The Scene: You finally have the opportunity to sit down with the long awaited second (or fifth or eleventh) installment in a series you’ve previously enjoyed immensely. You crack, or download, this work for which you have been longing or, at the very least, checking Amazon every five minutes.

You begin. You continue. You finish.

And you sit there, blinking, perhaps chewing on your lip or cracking your knuckles, attempting to process one, single, horrible fact.

That book you were so excited for? It… it just wasn’t that good.

You’re disappointed. Irked, perhaps even a bit angry. Your hopes are dashed, your enthusiasm quashed!

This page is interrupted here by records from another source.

Relaxed point defects in Ca2SbScO6 (P21/c)

Each is one defect in a periodic cell, named by the atoms that it adds and removes. Nearby atoms may have rearranged, and its site needn't be the most stable one. Unless it was free, the lattice is the bulk crystal's, which may come from another functional.

One interstitial Sb atom (Ca16O48Sb9Sc8, charge +3), loosely relaxed in r2SCAN:
81
Lattice="-10.9808 0 0.0004 -5.4905 5.6433 -7.853 -5.4905 -5.6433 -7.853" pbc="T T T"
Ca -19.151 -0.288 -13.757
O -11.427 -0.215 -13.803
O -16.832 0.172 -13.792
Ca -14.191 -0.741 -13.704
O -14.696 1.224 -12.255
O -9.294 1.316 -12.298
O -15.344 -1.787 -12.092
O -9.756 -1.661 -12.142
Sb -19.159 -2.785 -11.793
Sc -10.944 -0.013 -11.783
Sc -16.433 0.024 -11.73
Sb -19.103 2.871 -11.694
O -12.171 1.747 -11.551
O -12.657 -1.214 -11.42
O -18.114 -1.136 -11.398
O -17.565 1.73 -11.401
O -8.693 -2.935 -9.888
Ca -10.972 -2.498 -9.866
Ca -13.598 0.338 -9.873
O -8.773 2.606 -9.895
Ca -11.054 3.121 -9.85
O -14.22 -3.024 -9.832
Ca -16.507 -2.562 -9.806
O -10.458 -0.113 -9.817
Ca -8.14 0.275 -9.807
O -14.182 2.653 -9.84
Ca -16.459 3.151 -9.783
O -15.858 -0.204 -9.738
O -6.984 -1.082 -8.253
O -12.567 -1.043 -8.285
O -6.518 1.637 -8.291
O -11.983 1.668 -8.262
O -7.032 4.484 -8.266
O -11.933 -3.968 -8.227
O -12.529 4.6 -8.204
O -6.573 -4.028 -8.137
Sc -13.534 -2.758 -7.961
Sc -8.28 -2.6 -7.967
Sb -10.902 -5.623 -7.874
Sb -10.953 0.032 -7.896
Sb -16.398 0.066 -7.859
Sc -8.194 2.786 -7.919
Sb -16.426 5.617 -7.855
Sc -13.649 2.843 -7.843
O -10.015 -1.669 -7.625
O -9.326 1.074 -7.548
O -14.809 1.151 -7.498
O -15.291 4.049 -7.529
O -9.914 3.958 -7.492
O -9.242 -4.554 -7.43
O -14.875 -4.424 -7.353
O -15.275 -1.59 -7.39
Ca -7.361 -4.259 -5.959
O -11.421 0.153 -5.968
O -5.88 0.241 -5.954
Ca -10.811 -3.067 -5.883
Sb -4.768 -2.963 -5.924
Ca -13.713 -0.136 -5.885
Ca -8.152 0.003 -5.885
Ca -10.904 2.481 -5.896
Ca -5.41 2.7 -5.908
O -13.389 -2.639 -5.838
O -8.053 -2.266 -5.809
O -7.783 2.819 -5.826
O -13.147 3.009 -5.833
O -4.274 -1.69 -4.353
O -3.772 1.247 -4.308
O -9.271 1.153 -4.241
O -9.991 -1.76 -4.083
Sb -8.283 -2.655 -3.851
Sc -10.96 0.034 -3.905
Sc -5.435 0.085 -3.916
Sb -8.214 2.772 -3.868
O -12.672 -1.123 -3.512
O -7.126 -1.129 -3.469
O -12.101 1.737 -3.54
O -6.61 1.706 -3.501
O -4.88 -0.17 -1.908
O -10.433 -0.072 -1.875
Ca -8.133 0.279 -1.939
Ca -2.613 0.351 -1.903

One interstitial Sb atom (Ca16O48Sb9Sc8, charge +4, atomic moments summing to 0.8 μB), loosely relaxed in r2SCAN:
81
Lattice="-10.9808 0 0.0004 -5.4905 5.6433 -7.853 -5.4905 -5.6433 -7.853" pbc="T T T"
Ca -19.132 -0.336 -13.755
O -11.368 -0.161 -13.797
O -16.821 0.166 -13.79
Ca -12.887 1.344 -13.814
Ca -14.251 -0.748 -13.703
O -14.694 1.232 -12.251
O -9.306 1.326 -12.338
O -15.359 -1.791 -12.077
O -9.761 -1.672 -12.131
Sb -19.159 -2.793 -11.785
Sc -10.96 -0.036 -11.774
Sc -16.44 0.019 -11.721
Sb -19.092 2.886 -11.668
O -12.124 1.777 -11.618
O -12.668 -1.202 -11.424
O -18.129 -1.125 -11.417
O -17.566 1.741 -11.408
O -8.671 -2.931 -9.876
Ca -10.946 -2.512 -9.873
Ca -13.611 0.339 -9.867
O -8.793 2.6 -9.901
O -14.151 2.651 -9.854
O -14.222 -3.025 -9.832
Ca -16.511 -2.564 -9.803
O -10.461 -0.119 -9.814
Ca -8.146 0.27 -9.795
Ca -16.428 3.145 -9.781
Ca -11.069 3.122 -9.845
O -15.863 -0.219 -9.726
O -7.001 -1.063 -8.254
O -12.576 -1.027 -8.272
O -11.984 1.666 -8.261
O -6.519 1.655 -8.303
O -7.049 4.506 -8.256
O -11.935 -3.964 -8.225
O -12.55 4.612 -8.186
O -6.523 -3.992 -8.074
Sc -13.504 -2.739 -7.998
Sc -8.274 -2.588 -7.952
Sb -10.947 0.036 -7.892
Sb -16.422 0.075 -7.857
Sc -8.198 2.79 -7.915
Sb -16.435 5.606 -7.856
Sc -13.648 2.834 -7.848
O -10.013 -1.668 -7.61
O -9.321 1.077 -7.551
O -14.807 1.124 -7.517
O -15.298 4.043 -7.535
O -9.93 3.951 -7.506
O -9.248 -4.552 -7.438
O -15.339 -1.65 -7.372
O -14.876 -4.406 -7.311
O -11.417 0.154 -5.965
O -5.887 0.262 -5.957
Ca -10.815 -3.075 -5.879
Sb -4.617 -3.029 -5.933
Ca -13.703 -0.102 -5.879
Ca -8.163 -0.003 -5.883
Ca -10.91 2.475 -5.896
Ca -5.412 2.689 -5.899
O -13.425 -2.636 -5.839
O -7.966 -2.271 -5.816
O -7.79 2.838 -5.827
O -13.162 2.976 -5.833
O -4.323 -1.735 -4.386
O -3.777 1.237 -4.287
O -9.27 1.158 -4.24
O -9.971 -1.75 -4.102
Sb -8.263 -2.649 -3.866
Sc -10.953 0.04 -3.907
Sc -5.452 0.088 -3.922
Sb -8.218 2.778 -3.872
O -12.697 -1.096 -3.529
O -7.124 -1.12 -3.468
O -12.102 1.733 -3.533
O -6.612 1.716 -3.506
Ca -8.127 0.276 -1.957
O -4.893 -0.172 -1.916
O -10.428 -0.062 -1.867
Ca -2.629 0.362 -1.901
Sb -5.419 0.017 -0.027

One interstitial Sb atom (Ca16O48Sb9Sc8, charge +2, atomic moments summing to 0.6 μB), loosely relaxed in r2SCAN:
81
Lattice="-10.9808 0 0.0004 -5.4905 5.6433 -7.853 -5.4905 -5.6433 -7.853" pbc="T T T"
O -11.32 -0.128 -13.802
O -16.836 0.162 -13.792
Ca -14.207 -0.767 -13.692
Ca -19.177 -0.269 -13.741
O -14.679 1.19 -12.245
O -15.356 -1.791 -12.078
O -9.756 -1.672 -12.143
O -9.166 1.199 -12.119
Sb -19.168 -2.797 -11.792
Sc -10.881 0.031 -11.799
Sb -13.706 -2.864 -11.704
Sc -16.452 0.038 -11.726
O -12.14 1.783 -11.613
O -12.651 -1.197 -11.473
O -18.107 -1.164 -11.371
O -17.541 1.713 -11.308
O -8.735 -2.968 -9.898
Ca -13.593 0.283 -9.867
Ca -8.177 0.326 -9.862
O -8.758 2.696 -9.914
O -14.175 -2.966 -9.808
Ca -16.479 -2.537 -9.828
Ca -11.035 -2.468 -9.834
O -10.506 -0.1 -9.813
O -14.17 2.614 -9.843
Ca -11.056 3.112 -9.828
Ca -16.464 3.163 -9.767
O -15.856 -0.191 -9.745
O -7.004 -1.053 -8.271
O -11.998 1.661 -8.256
O -6.537 1.674 -8.283
O -11.923 -3.979 -8.24
O -12.593 -1.063 -8.234
O -7.051 4.539 -8.179
O -12.508 4.554 -8.229
O -6.504 -3.979 -8.107
Sc -8.282 -2.584 -8.006
Sb -10.975 0.026 -7.894
Sb -16.416 0.117 -7.879
Sc -8.21 2.812 -7.942
Sb -16.366 5.623 -7.856
Sc -13.594 -2.859 -7.802
Sc -13.667 2.835 -7.837
O -10.019 -1.671 -7.674
O -14.668 -4.67 -7.629
O -9.334 1.075 -7.579
O -15.363 3.95 -7.565
O -9.239 -4.569 -7.454
O -14.804 1.142 -7.479
O -9.926 3.957 -7.476
O -15.305 -1.549 -7.404
Ca -7.413 -4.291 -5.989
O -11.38 0.176 -5.958
O -5.914 0.241 -5.959
Ca -10.742 -3.072 -5.913
Sb -5.082 -2.662 -5.901
Ca -13.666 -0.158 -5.891
Ca -8.182 0.008 -5.888
Ca -10.907 2.487 -5.886
Ca -5.432 2.7 -5.883
O -13.052 -2.608 -5.804
O -8.184 -2.308 -5.829
O -7.815 2.801 -5.82
O -13.142 3.01 -5.829
O -4.221 -1.629 -4.412
O -3.775 1.24 -4.336
O -9.264 1.149 -4.202
O -10.014 -1.79 -4.051
Sb -13.589 -2.81 -3.915
Sc -10.98 0.01 -3.898
Sc -5.441 0.11 -3.901
Sb -8.296 -2.67 -3.849
O -12.69 -1.126 -3.496
O -7.14 -1.13 -3.491
O -12.109 1.731 -3.526
O -6.588 1.731 -3.521
O -4.88 -0.19 -1.916
O -10.493 -0.118 -1.905
Ca -8.172 0.299 -1.89
Ca -2.605 0.32 -1.892
Sb -5.422 0.013 -0.028

O in place of one Ca atom (Ca15O49Sb8Sc8, charge -2), loosely relaxed in r2SCAN:
80
Lattice="-10.9808 0 0.0004 -5.4905 5.6433 -7.853 -5.4905 -5.6433 -7.853" pbc="T T T"
Sb -10.987 -0.023 -15.656
Ca -13.816 -0.374 -13.752
O -16.963 0.172 -13.796
O -11.58 0.192 -13.792
Ca -19.26 -0.312 -13.732
O -14.795 1.23 -12.356
O -15.307 -1.751 -12.155
O -9.28 1.13 -12.185
O -9.819 -1.736 -12.1
Sb -8.256 2.773 -11.801
Sc -16.38 -0.005 -11.735
Sc -11.05 -0.026 -11.746
O -11.941 1.806 -11.637
O -12.587 -1.308 -11.444
O -18.117 -1.233 -11.374
O -17.629 1.673 -11.42
O -13.767 2.302 -9.951
O -14.263 -3.112 -9.876
O -8.766 -3.033 -9.875
O -8.758 2.609 -9.882
Ca -16.522 -2.534 -9.813
Ca -11.074 -2.518 -9.829
O -16.06 -0.163 -9.76
Ca -8.133 0.24 -9.832
Ca -11.121 3.024 -9.801
Ca -16.767 3.102 -9.826
O -10.448 -0.158 -9.742
O -14.6 3.476 -9.542
O -12.02 -4.044 -8.268
O -6.553 -4.033 -8.264
O -12.513 -1.199 -8.152
O -7.08 -1.129 -8.232
O -6.583 1.609 -8.244
O -12.533 4.492 -8.195
O -7.088 4.483 -8.213
O -11.905 1.71 -8.03
Sc -13.711 -2.817 -7.898
Sc -8.225 -2.832 -7.877
Sb -16.452 0 -7.86
Sb -10.998 -0.019 -7.848
Sc -13.738 2.746 -7.818
Sc -8.265 2.761 -7.828
Sb -10.962 5.614 -7.849
O -9.353 -4.567 -7.504
O -15.392 -1.628 -7.458
O -9.885 -1.641 -7.452
O -9.359 1.054 -7.456
O -14.889 -4.526 -7.444
O -9.881 4.001 -7.399
O -14.955 1.172 -7.34
O -15.394 4.082 -7.209
Ca -10.925 -3.112 -5.917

Look, we can all pretend we don’t take such let downs seriously or personally, but as much as we love books? It is personal. We, all of us, hold our reading time, however much we may have, precious. I feel genuine anger, even rage (depending on how invested I am), when I’m wishing and hoping and waiting and then I’m sent crashing back to earth with nothing to show for it but four or five hours I could have spent reading something else.

. . . .

There are many reasons a reader may find herself disappointed as a series progresses. Sometimes, it may be because so much time has elapsed between the volume in your hands and the previous one, important details are lost to the tens or hundreds or thousands of books you’ve read since, the threads tangled or dropped.

. . . .

It all depends on how invested you are in the characters and story, if you enjoyed what came before enough to delve a second time, if you have the time, the inclination, and the fortitude to immerse again (this is a conundrum I have heard expounded upon by many a Game of Thrones fan, my husband included. He’d like to finish but simply doesn’t have the hours required to reacquaint himself with thousands of pages).